I know this has been proved in other links, but I am wondering about the validity of the following proof:
Suppose $X_n$ is a Cauchy sequence in $L^\infty$. Then there exists a subsequence $Y_k \equiv X_{n_k}$ such that $\|Y_{k+1} - Y_k \|_\infty < \frac{1}{2^k}$.
Define $H_n \equiv \sum_{k=0}^{n-1}|Y_{k+1} - Y_k|$ and note that $\|H_n\|_\infty \leq \sum_{k=0}^\infty \|Y_{k+1} - Y_k\|_\infty \leq 2$ so that $H \equiv \lim_{n \rightarrow \infty} H_n$ is well defined and finite almost surely (so $H_n$ is Cauchy in $\mathbb{R}$ almost surely). Thus $Y_k$ is a Cauchy sequence in $\mathbb{R}$ since (WLOG put $m \ge n$)
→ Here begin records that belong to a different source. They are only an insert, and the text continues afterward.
Calculated properties

Q: What does r2SCAN give for O in an interstitial position paired with C replacing N in beta-Si3N4 (#176) (N site (3 × Si, 1.73–1.74 Å), q = -1) (remark: such values missed their lab check)?
A: The initial-state N 1s binding-energy shift from the perfect crystal (one atom 4.1 Å from the defect's centre) is -0.99 eV.

Q: What does r2SCAN give for a native N interstitial paired with a native N interstitial in AlN (charge state -2) (remark: such values missed their lab check)?
A: The initial-state N 1s binding-energy shift from the perfect crystal (one atom 1.3 Å from the defect's centre, the lower in value of 2 sorts there) is -1.20 eV, the initial-state N 1s binding-energy shift from the perfect crystal (one atom 1.3 Å from the defect's centre, the higher in value of 2 sorts there) is -0.82 eV, the initial-state N 1s binding-energy shift from the perfect crystal (one atom 1.7 Å from the defect's centre) is -1.28 eV, the initial-state N 1s binding-energy shift from the perfect crystal (mean over 2 atoms 2.6 Å from the defect's centre) is -1.31 eV, the initial-state N 1s binding-energy shift from the perfect crystal (one atom 2.8 Å from the defect's centre) is -0.67 eV and the initial-state N 1s binding-energy shift from the perfect crystal (one atom 3.1 Å from the defect's centre) is -1.67 eV.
First-principles data

When a Si atom (bonded to 3 O at 1.60 to 1.65 Å and 1 Si at 2.37 Å; bonded to the added O; 0.6 Å into the Si from the interface) at a regular Si-Si bond with added H and OH (charge 0; 0.6 Å into the Si from the interface) in a stack of (001)Si/SiO2 structure (model no. 2) is calculated with HSE06 ΔSCF (remark: atoms' shifts narrowly missed their lab check; one small model of the interface; the frozen core made Si's shifts 12% too large in test molecules), the core-level Si 2p binding-energy shift (relative to the mean line inside the Si without the defect) is 2.31 eV.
{"formula": "MnPd3Al2", "sg": "P4/mmm", "xc": "DFT-r2SCAN", "magnetic moment [μB/atom]": 0.00}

$$|Y_m - Y_n| \leq H_m - H_n < \epsilon \quad \text{ for } m, n \text{ large}$$
and thus $Y_k$ is convergent to a limit, say $X$. To see that this is the $L^\infty$ limit for the subsequence, we note that $$\|Y_n - X\|_\infty \leq \|H- H_n\|_\infty \leq \sum_{k=n}^\infty\frac{1}{2^k} \xrightarrow{n \rightarrow \infty} 0$$
Now we note that there exists $N$ such that $m,n \ge N$ implies $\|X_m - X_n\|_\infty < \epsilon/2$ and such that $k \ge N$ implies $\|Y_k - X\|_\infty < \epsilon/2$ Thus for $n \ge N$, we obtain (choosing any $k \ge N$ and noting $n_k \ge k$),
$$\|X_n - X \|_\infty \leq \|X_n - X_{n_k} \|_\infty + \|X_{n_k} - X\|_\infty < \epsilon$$
and we are done. Does this work? Any feedback is much appreciated!